Huge stockpiles of rubbish are building up around the country as councils work out what to do with it.
China recently stopped accepting 24 different types of waste including plastic and paper because it said contaminants were polluting its environment.
New Zealand previously sent most of its recycling to China.
Spokesperson Graham Christian for waste company Smart Environmental said paper and plastic stocks had started to build up since the ban.
"The paper's sitting under cover in big warehousing and the plastic unfortunately is sitting out in the open environment," he said.
"We do have to make some decisions soon about what we will do with it. We'll need to talk to our partner councils about leasing space at a shared cost to store the product."
Mr Christian said the price for most recyclable goods had halved since the ban, but some products were worth nothing or even a negative figure.
"Let's say the average long-run value of a tonne of paper is $150 - currently it's at $60. Cardboard had historically gone up to $130 and currently it's around the same value [$60] and mixed paper is at zero, so each time we touch it we're adding cost."
He said getting rid of rubbish in areas without a port cost more because it had to be handled more times.
"Areas like Grey, Buller, the West Coast and also in the East and Waikato like Thames-Coromandel we received products from eight different councils and we are sitting on a very significant stockpile there."
He said other Asian countries were accepting waste, but New Zealand was competing for space with larger countries like the US and Australia.
"They're being swamped by other countries and we're in a queue essentially."

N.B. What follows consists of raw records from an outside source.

{"formula": "Fe2SbTe", "sg": "P-6m2", "case": "+0.8% uniaxial strain along [0001]", "xc": "PBEsol", "⟨ε_⊥⟩ [%]": -0.256}
{"formula": "wurtzite GaSb", "sg": "P63mc", "case": "-1% biaxial strain in the (0001) plane", "xc": "r2SCAN", "strain energy E_s [meV per atom]": 2.752, "average in-plane normal stress (+ tensile, − compressive) [GPa]": -1.385}
{"formula": "Ge₂N₂O", "sg": "C2/m, No. 12", "xc": "MACE-MPA-0 (machine-learned potential)", "volume per atom [Å³/atom]": 11, "measured": "Ge2N2O (Cmc21): volume 13.68 Å³/atom (diffraction)"}
{"formula": "ordered Ga₀.₅Al₀.₅As", "sg": "P3m1, No. 156", "xc": "PBE", "ΔH_f [eV/atom]": -0.4}
{"formula": "AlBe", "sg": "P6̄m2, No. 187", "case": "at a pressure of 6 GPa", "xc": "LDA", "DOS within ~0.2 eV of E_F [states/eV per atom]": 0.391, "average electron speed at the Fermi level [10⁵ m/s]": 11.31}
{"formula": "Co₂Ni₅Pt", "sg": "P4/mmm, No. 123", "xc": "PET-OMat-S (machine-learned potential)", "volume per atom [Å³/atom]": 11}
{"formula": "Mg2ScSbO2", "sg": "I4/mmm", "case": "at 4 GPa", "xc": "PW91", "volume per atom [Å³/atom]": 15}
{"formula": "CsCl-type CoFe", "case": "at a pressure of 1.5 GPa", "xc": "SevenNet-0 (machine-learned potential)", "volume per atom [Å³/atom]": 10, "measured": "CoFe (Pm-3m) at ambient pressure: volume 11.66 Å³/atom (diffraction)"}
{"formula": "fluorite-type PtGa2", "sg": "Fm-3m", "xc": "PBE", "DOS within ~0.2 eV of E_F [states/eV per atom]": 0.419, "average electron speed at the Fermi level [10⁵ m/s]": 9.733}
{"formula": "Cu₂GaInSe₄", "sg": "I4̄, No. 82", "xc": "PBE", "volume per atom [Å³/atom]": 24}
{"formula": "sinoite (disilicon dinitride oxide)", "xc": "PBEsol", "remark": "without LO-TO splitting", "maximum zone-center phonon frequency (no LO-TO splitting) [1/cm]": 1053}
{"formula": "CaFCl", "sg": "P4/nmm", "case": "+1.5% biaxial strain in the (001) plane", "xc": "LDA", "strain energy E_s [meV per atom]": 2.045, "average in-plane normal stress (+ tensile, − compressive) [GPa]": 1.389}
formula	system	method	remark	⁷¹Ga quadrupole coupling constant (C_Q) [MHz]
amorphous InGaZnO4 of low density (4.75 g/cm³)	Ga atom (bonded to 4 O; 3.38 Å from the defect) at an O vacancy holding one H (charge +1; as H on metal; the missing O was bonded to 1 In, 1 Ga and 1 Zn; nearest metals In at 2.0 Å, Zn at 2.0 Å, Ga at 3.4 Å, In at 3.6 Å and Zn at 4.1 Å)	HSE06 on r2SCAN geometries	such values missed their lab check; a learned potential made the glass	-27.2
Simulation summary

Compound; Space group; Case; Method; Remark; Result; experiment
MoTaW2; P4/mmm, #123; in the TiTaW2 lattice; PBEsol; -; "electronic density of states near the Fermi level (within about 0.2 eV) 0.379 states/eV per atom; mean Fermi velocity ⟨vF⟩ 7.850 10⁵ m/s; direction-averaged Drude plasma frequency 6.949 eV; intraband plasma energy for polarisation parallel to the basal plane 6.903 eV; free-carrier plasma energy in the c direction 7.038 eV; orientation-averaged ρλ product 9.933 10⁻¹⁶ Ω m²"; -
magnesium orthogermanate; P-3m1, #164; -; MACE-MPA-0 (machine-learned potential); -; atomic volume 11.4 A^3/atom; Mg2GeO4 (Fd-3m): volume 10.01 Å³/atom (diffraction)
MgCu4Sn; F-43m; +0.75% uniaxial strain along [110]; PET-OMAD-S (machine-learned potential); -; atomic volume 14.1 A^3/atom; -
MgZnGe2O6; R3, #146; -2.4% uniaxial deformation along [11-20]; PBEsol; -; "lattice parameter c 13.90 Å; density 5.622 g/cm3; average nearest-neighbor distance 1.891 Å; distance from zinc to the closest atom in its first coordination shell 1.974 Å; distance from zinc to the furthest atom in its first coordination sphere 1.994 Å; average strain perpendicular to the loading direction 0.761 %"; -
SbAs7; Pm, #6; biaxial ε∥ = +1%, (100) plane; PBE+D3; doubtful; electronic density of states near the Fermi level (within about 0.2 eV) 0.095 states/eV per atom; -
AuCdPb8; C222, #21; -; PET-OMat-S (machine-learned potential); without LO-TO splitting; maximum zone-center phonon frequency (no LO-TO splitting) 120 cm-1; -
AgF2; -; sheet; r2SCAN; -; "cell parameter along the b axis 5.939 Å; average nearest-neighbor distance 2.086 Å; separation of the outermost nuclei along the surface normal 1.805 Å"; -
TaVN2; P-6, #174; +0.75% uniaxial deformation along [1-100]; PET-OMAD-S (machine-learned potential); -; atomic volume 10.2 A^3/atom; -
Hg4SSeTe2; P2/m, #10; -; PBE; -; "density 9.319 g/cm3; average nearest-neighbor distance 2.914 Å; unit-cell parameter a 7.236 Å; cell parameter along the b axis 4.136 Å; lattice parameter c 7.363 Å; lattice parameter β (conventional cell) 109.1 deg"; -
CrAsBr; P-6m2, #187; in the MoAsBr lattice; rev-vdW-DF2; -; "electronic density of states near the Fermi level (within about 0.2 eV) 1.155 states/eV per atom; spin polarization near the Fermi level 37.43 %; largest on-site spin moment 2.070 μB"; -
niobium diselenide; -; two-dimensional (2D) nanosheet; PBE; -; "average nearest-neighbor distance 2.615 Å; separation of the outermost nuclei along the surface normal 3.356 Å; unit-cell parameter a 3.474 Å; mean distance between the niobium site and the 6 closest atoms 2.615 Å"; -
GeBiGaS4; I-4m2, #119; -; PET-MAD-S 1.6 (machine-learned potential); -; heat of formation -0.27 eV/atom; -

First-principles data

r2SCAN+rVV10 predicts that Ge3Sc2Se3Te3 in R3m, rhombohedral (at 1 GPa) has a volume of 25.6 Å³/atom. GGA-PBEsol gives GeSe2 in Fdd2, orthorhombic ((100)-plane biaxial strain: +1.2%) a volume of 29.2 Å³/atom.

freestanding (011)-oriented ZrO2 thin film 8 cation layers thick, cut from the ferroelectric orthorhombic Pca2_1 phase, polar c axis, 1×2 supercell, 1 OH⁻ adsorbed on the positive surface and as many H⁺ on the negative surface per 76 Å² cell by r2SCAN+rVV10 (remark: not checked against measurements; sensitive to the arrangement of H) => vacuum level at the polarization's positive face minus that at its negative face -0.10 eV
freestanding (001)-oriented HfO2 thin film 6 cation layers thick, cut from the ferroelectric orthorhombic Pca2_1 phase, Ps along c, 1 × (F⁻ on the + face, H⁺ on the − face) adsorbed per cell of area 26 Å² by PBEsol on r2SCAN+rVV10 geometries (remark: not checked against measurements; sensitive to the arrangement of H) => vacuum level at the polarization's positive face minus that at its negative face -0.06 eV
freestanding (011)-oriented Hf0.5Zr0.5O2 thin film 8 cation layers thick, cut from the ferroelectric orthorhombic Pca2_1 phase, polar c axis, layer-by-layer Hf/Zr ordering, 3 adsorbed HCl per face per 37 Å² surface unit cell by r2SCAN on r2SCAN+rVV10 geometries (remark: not checked against measurements; it may have no barrier to the lower form; some molecules are loosely bound and turn easily; sensitive to the arrangement of H; only metastable) => vacuum level at the polarization's positive face minus that at its negative face -2.20 eV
| Compound | Symmetry | Theory | Largest longitudinal e [C/m²] | Largest longitudinal d [pC/N] | Largest shear d [pC/N] | Size of hydrostatic d [pC/N] | Largest longitudinal g [mV m/N] | Largest thickness coupling k2 [%] |
|---|---|---|---|---|---|---|---|---|
| AlF6LiMg | P321 | r2SCAN | 0.02 | 0.4 | 2.3 | 0.0 | 8.0 | 0.0 |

DFT results

PBEsol with the coupling to phonons run on PtCdSb (space group F-43m) finished: Sommerfeld coefficient = 3.49 mJ/(mol K²)
r2SCAN+rVV10 run on LuYSb2 (space group P4/mmm, #123) finished: net spin moment = 0.00 μ_B/atom
the Bethe-Salpeter equation (on r2SCAN's bands) run on Li2C2O4 (space group P21/c) finished: Bethe-Salpeter binding energy E_b of the first singlet exciton = 2.906 eV, splitting between the lowest singlet exciton and the first bright exciton = 1605 meV, total oscillator strength of the lowest bright exciton = 0.13 per nm³, f_osc (first bright exciton, optimal polarization) = 0.4 per nm³, energy of the lowest singlet exciton relative to the lowest triplet = 546.7 meV
r²SCAN run on ScZr3Ni2 (space group Pmc21) finished: fraction of incident solar radiation absorbed by a flat surface = 45 %, plasmonic FOM (−Re ε/Im ε) at 633 nm = 0.00, reflectivity R(λ = 633 nm) = 51 %, visible light transmittance of a film 10 nm thick = 25 %, reflectance difference between polarizations at 633 nm = 11 points, ⟨ε_2^inter⟩ (λ = 800–2500 nm) = 36.9
HSE run on Mg7H12F2 (space group Cm) finished: high-frequency relative permittivity = 2.36, lowest Γ-point optical vibrational wavenumber = 47 1/cm, top of the phonon spectrum at Γ with the LO–TO correction applied = 1456 1/cm
r2SCAN+rVV10 run on NaCuMgTe2 (space group P3m1, #156) finished: calculated density = 4.54 g cm⁻³, formation energy ΔE_cp relative to the most competing phases = 28 meV atom⁻¹, cohesive energy E_c = 3.16 eV/atom
HSE run on Tl3OCl (space group Pm-3m, #221) finished: net spin moment = 0.00 μ_B/atom
the Bethe-Salpeter equation (on r2SCAN's bands, from G0W0's gap) run on (NF3)(BrF5) (space group Cm, #8), gap: G0W0 finished: calculated first bright exciton energy (based on the G0W0 gap) = 5.38 eV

Simulation summary

- hexagonal HfB2, at 16 GPa: PET-OMAD-S (machine-learned potential) (remark: without LO-TO splitting) ω_max(Γ) 837 1/cm
- PbCl2, two-dimensional structure, +4.5% biaxial strain in its plane: WC (remark: without LO-TO splitting) ω_max(Γ) 163 1/cm
- Al2InN3 (Cmc21, orthorhombic): MACE-MPA-0 (machine-learned potential) (remark: without LO-TO splitting) ω_max(Γ) 692 1/cm
- CaZn2O3 (P3m1, trigonal): SevenNet-0 (machine-learned potential) (remark: without LO-TO splitting) ω_max(Γ) 560 1/cm
- PbFCl-type BiOBr, +1.5% uniaxial strain along [100]: r²SCAN+D3(BJ) (remark: without LO-TO splitting) ω_max(Γ) 469 1/cm
- B1 GaN, -4.5% biaxial strain in the (001) plane: GFN1-xTB (tight binding) (remark: without LO-TO splitting) ω_max(Γ) 248 1/cm; vs expt.: unstrained GaN (F-43m): highest zone-centre phonon 552 cm⁻¹
- 1T-PtSe2 (P-3m1), -2% uniaxial strain along [1-100]: optB88-vdW (remark: doubtful: it relaxed to a cell whose proportions differ from the given one's by over 8%; without LO-TO splitting) ω_max(Γ) 218 1/cm
- ordered CdSe0.5Te0.5 (R3m, rhombohedral), on the lattice of Hg2SeTe: SevenNet-l3i5 (machine-learned potential) (remark: without LO-TO splitting) ω_max(Γ) 158 1/cm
{"formula": "B2 RuTi", "sg": "Pm3̄m, cubic", "xc": "DFT (r2SCAN)", "bulk modulus [GPa]": 231}
{"formula": "tetragonal AuGaGeSe₄", "sg": "I4̄, tetragonal", "xc": "DFT (PBE)", "bulk modulus [GPa]": 33}
{"formula": "rhombohedral GeSi₁₃", "sg": "R3, rhombohedral", "xc": "GFN1-xTB (tight binding)", "bulk modulus [GPa]": 83}
{"formula": "PtMg2", "sg": "Fm-3m", "xc": "DFT (PBE)", "bulk modulus [GPa]": 70}
{"formula": "SnSi5C6", "sg": "P3m1", "xc": "MACE-MPA-0 (machine-learned potential)", "bulk modulus [GPa]": 194}
{"formula": "monoclinic Ge₆SSe₃Te₂", "sg": "Cm, monoclinic", "xc": "DFT (PBEsol)", "bulk modulus [GPa]": 46}
{"formula": "hexagonal yttrium phosphide", "sg": "P6₃/mmc, hexagonal", "xc": "DFT (PBEsol)", "bulk modulus [GPa]": 70}
{"formula": "cubic AgPb₃", "sg": "Pm3̄m, cubic", "xc": "MACE-MPA-0 (machine-learned potential)", "bulk modulus [GPa]": 41}
{"formula": "AlInGa2O6", "sg": "P-3m1", "xc": "SevenNet-0+D3(BJ) (machine-learned potential)", "bulk modulus [GPa]": 186}
{"formula": "Hg5S3Se2", "sg": "I-4m2", "xc": "PET-OMAD-S (machine-learned potential)", "bulk modulus [GPa]": 54}
{"formula": "tetragonal La₂AuCoSb₄", "sg": "P4̄m2, tetragonal", "xc": "PET-OMat-S (machine-learned potential)", "bulk modulus [GPa]": 63}
{"formula": "NaCl-type cesium fluoride", "xc": "DFT (PBEsol)", "bulk modulus [GPa]": 26, "experimental value": "bulk modulus 25 GPa"}
{"formula": "chalcopyrite-type zinc silicon phosphide", "xc": "DFT (r2SCAN)", "bulk modulus [GPa]": 94, "experimental value": "bulk modulus 97.5 GPa (powder)"}
{"formula": "trigonal ZnSiCS", "sg": "P3m1, trigonal", "xc": "MACE-MPA-0 (machine-learned potential)", "bulk modulus [GPa]": 111}
{"formula": "tetragonal GeSiO₄", "sg": "I4̄, tetragonal", "xc": "SevenNet-0 (machine-learned potential)", "bulk modulus [GPa]": 24}
{"formula": "In3Au2CuSn6", "sg": "P-3m1", "xc": "PET-OMat-S (machine-learned potential)", "bulk modulus [GPa]": 31}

WasteMINZ chief executive Paul Evans said New Zealand needed to not rely so heavily on exporting waste.
Mr Evans said with a commitment from government the country could set up its own internal systems.
"We need to stop thinking about how we stop being prone to fickle overseas markets with low commodity prices and how we actually use more of this material in New Zealand," he said.
"That requires a commitment from local government and government. If you invest in a significant amount of plant to process this material, if prices come back overseas and everyone runs away to those to get the better price that puts the industry in a real challenging position."
He said harsher product stewardship regulation would help bring down the amount sent to be recycled in the first place.
"Currently, brand owners can make whatever the heck they like, put that out to the market and say 'it doesn't matter to me how that's recycled - I'm not going to bear the cost of it'."
Wellington City Councillor Iona Pannett said increasing the waste disposal levy from $10 per tonne of waste dumped at a landfill would also be effective.
Ms Pannett said it could go up eventually to $200 a tonne.
She also said harsher regulations on selling products made with unrecycled plastic would incentivise manufacturers to be mindful of their waste production.
"The government could mandate and say plastic packaging has to be recycled. The problem is that virgin plastic is cheaper and much easier to use."
She said the issue with waste stockpiling, was a good problem to have.
"It will provide the opportunity for innovation."